▸ **Exercise details**
In the passage on preparing for disaster, within how many days did a military analyst suggest that "we go into Iraq"?

▸ **Supplied passage**
--
This is the same kind of thing that people need to be paying attention to in this nation, watching what's going on in the Middle East right now and there's a certain potential there.  I'm not a prophet, I don't have a word from God like Jeremiah or Isaiah did, but there's potential for some real disaster coming up.  And we need to be prepared for it.  Americans don't like to hear that but that's definitely possible.  If things play out a certain way, I heard someone, a military analyst over the weekend suggest that it would be within 90 days that we go into Iraq.  If we go into Iraq, any kind of major invasion like that could really dry up the oil pipeline for a while; oil and gas prices could double or triple in a few short months.  Are you prepared, do you have some emergency plan in mind for how you're going to handle it financially. 

 

This war against terrorism is not status quo; I think a lot of Americans have just sort of eased back into a normal life style since Sept. 11th.  Unless you are traveling, then you deal with that with the airlines all the time or if you're in the airline industry, they are doing everything they can to stay afloat because with more and more security regulations it's harder, it's more difficult, they're losing more and more money and some of them are just literally days away from declaring bankruptcy.  I think we may see a couple of these major airlines go under and once that starts happening the ripple effect economically through this nation is going to be incredible.  You stack on top of that the fact that we could invade Iraq and see some real escalation in oil and gas prices and that has all the markings of economic disaster and a call for sacrifice on the part of a lot of Americans which Americans don't like to do.  We need to prepare for disaster.
--
▸ **Dataset excerpt**
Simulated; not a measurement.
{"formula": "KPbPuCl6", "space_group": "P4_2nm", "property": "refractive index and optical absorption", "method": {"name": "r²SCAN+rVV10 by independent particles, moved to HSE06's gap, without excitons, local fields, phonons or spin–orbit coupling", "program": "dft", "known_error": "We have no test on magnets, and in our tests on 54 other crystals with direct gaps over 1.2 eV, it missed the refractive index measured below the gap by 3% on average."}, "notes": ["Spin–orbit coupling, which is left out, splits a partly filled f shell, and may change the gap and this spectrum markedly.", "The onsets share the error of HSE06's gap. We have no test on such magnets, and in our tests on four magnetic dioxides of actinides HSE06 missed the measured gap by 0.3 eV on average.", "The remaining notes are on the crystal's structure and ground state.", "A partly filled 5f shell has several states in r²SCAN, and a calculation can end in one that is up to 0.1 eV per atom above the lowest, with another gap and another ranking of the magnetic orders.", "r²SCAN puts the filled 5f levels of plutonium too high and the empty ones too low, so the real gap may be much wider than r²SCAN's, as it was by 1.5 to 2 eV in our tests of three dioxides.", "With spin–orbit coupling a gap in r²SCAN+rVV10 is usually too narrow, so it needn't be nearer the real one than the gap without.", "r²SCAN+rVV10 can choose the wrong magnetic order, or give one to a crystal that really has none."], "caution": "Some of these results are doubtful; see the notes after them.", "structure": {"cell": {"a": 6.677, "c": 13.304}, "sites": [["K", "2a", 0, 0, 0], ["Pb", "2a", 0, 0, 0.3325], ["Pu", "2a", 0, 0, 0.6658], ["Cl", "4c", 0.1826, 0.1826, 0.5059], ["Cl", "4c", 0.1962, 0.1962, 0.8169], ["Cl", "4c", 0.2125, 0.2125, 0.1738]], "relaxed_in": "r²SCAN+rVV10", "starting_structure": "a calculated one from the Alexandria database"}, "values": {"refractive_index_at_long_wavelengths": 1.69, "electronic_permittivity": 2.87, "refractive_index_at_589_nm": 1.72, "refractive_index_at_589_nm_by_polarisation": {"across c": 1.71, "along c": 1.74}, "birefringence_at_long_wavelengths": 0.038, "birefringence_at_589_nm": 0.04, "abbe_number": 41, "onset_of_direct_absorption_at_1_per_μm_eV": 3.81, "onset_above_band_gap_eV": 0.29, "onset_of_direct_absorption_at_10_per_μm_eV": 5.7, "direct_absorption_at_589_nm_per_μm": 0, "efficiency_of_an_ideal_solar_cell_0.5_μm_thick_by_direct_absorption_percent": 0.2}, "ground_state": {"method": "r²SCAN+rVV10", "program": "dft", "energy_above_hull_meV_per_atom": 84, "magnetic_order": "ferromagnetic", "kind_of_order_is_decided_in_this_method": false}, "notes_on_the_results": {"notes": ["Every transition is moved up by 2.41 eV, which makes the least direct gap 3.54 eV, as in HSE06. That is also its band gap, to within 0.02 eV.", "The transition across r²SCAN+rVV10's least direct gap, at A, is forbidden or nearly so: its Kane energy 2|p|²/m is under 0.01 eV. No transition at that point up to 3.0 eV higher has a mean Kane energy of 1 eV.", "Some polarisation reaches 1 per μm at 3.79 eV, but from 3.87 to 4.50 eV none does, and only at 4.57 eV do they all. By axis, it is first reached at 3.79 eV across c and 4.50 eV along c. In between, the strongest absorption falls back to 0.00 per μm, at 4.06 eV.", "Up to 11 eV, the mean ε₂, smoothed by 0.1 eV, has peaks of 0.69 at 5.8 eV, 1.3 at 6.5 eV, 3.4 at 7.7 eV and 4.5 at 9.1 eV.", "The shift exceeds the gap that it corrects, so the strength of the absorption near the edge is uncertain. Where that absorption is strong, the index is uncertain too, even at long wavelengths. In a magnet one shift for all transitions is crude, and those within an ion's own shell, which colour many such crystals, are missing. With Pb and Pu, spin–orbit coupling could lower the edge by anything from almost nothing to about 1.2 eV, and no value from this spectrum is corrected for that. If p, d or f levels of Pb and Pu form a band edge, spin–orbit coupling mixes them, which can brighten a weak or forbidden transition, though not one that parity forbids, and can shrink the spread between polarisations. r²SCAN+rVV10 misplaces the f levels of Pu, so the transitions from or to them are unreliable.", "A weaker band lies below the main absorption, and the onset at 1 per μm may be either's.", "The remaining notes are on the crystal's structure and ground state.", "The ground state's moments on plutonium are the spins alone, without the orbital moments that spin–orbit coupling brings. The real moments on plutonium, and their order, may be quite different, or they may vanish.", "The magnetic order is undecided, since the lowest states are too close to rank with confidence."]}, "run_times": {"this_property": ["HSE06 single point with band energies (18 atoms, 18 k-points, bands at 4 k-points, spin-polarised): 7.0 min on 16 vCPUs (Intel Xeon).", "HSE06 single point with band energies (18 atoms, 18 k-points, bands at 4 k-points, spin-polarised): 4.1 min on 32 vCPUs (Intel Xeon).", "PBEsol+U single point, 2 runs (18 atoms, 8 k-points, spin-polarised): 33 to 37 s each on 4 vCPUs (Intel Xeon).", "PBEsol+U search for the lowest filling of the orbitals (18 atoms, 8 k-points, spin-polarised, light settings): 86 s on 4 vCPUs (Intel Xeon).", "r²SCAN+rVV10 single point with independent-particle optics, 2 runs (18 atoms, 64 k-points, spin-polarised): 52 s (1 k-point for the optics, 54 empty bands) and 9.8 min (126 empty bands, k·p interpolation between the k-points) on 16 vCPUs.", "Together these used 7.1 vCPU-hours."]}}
--
▸ **Answer below**
Within 90 days.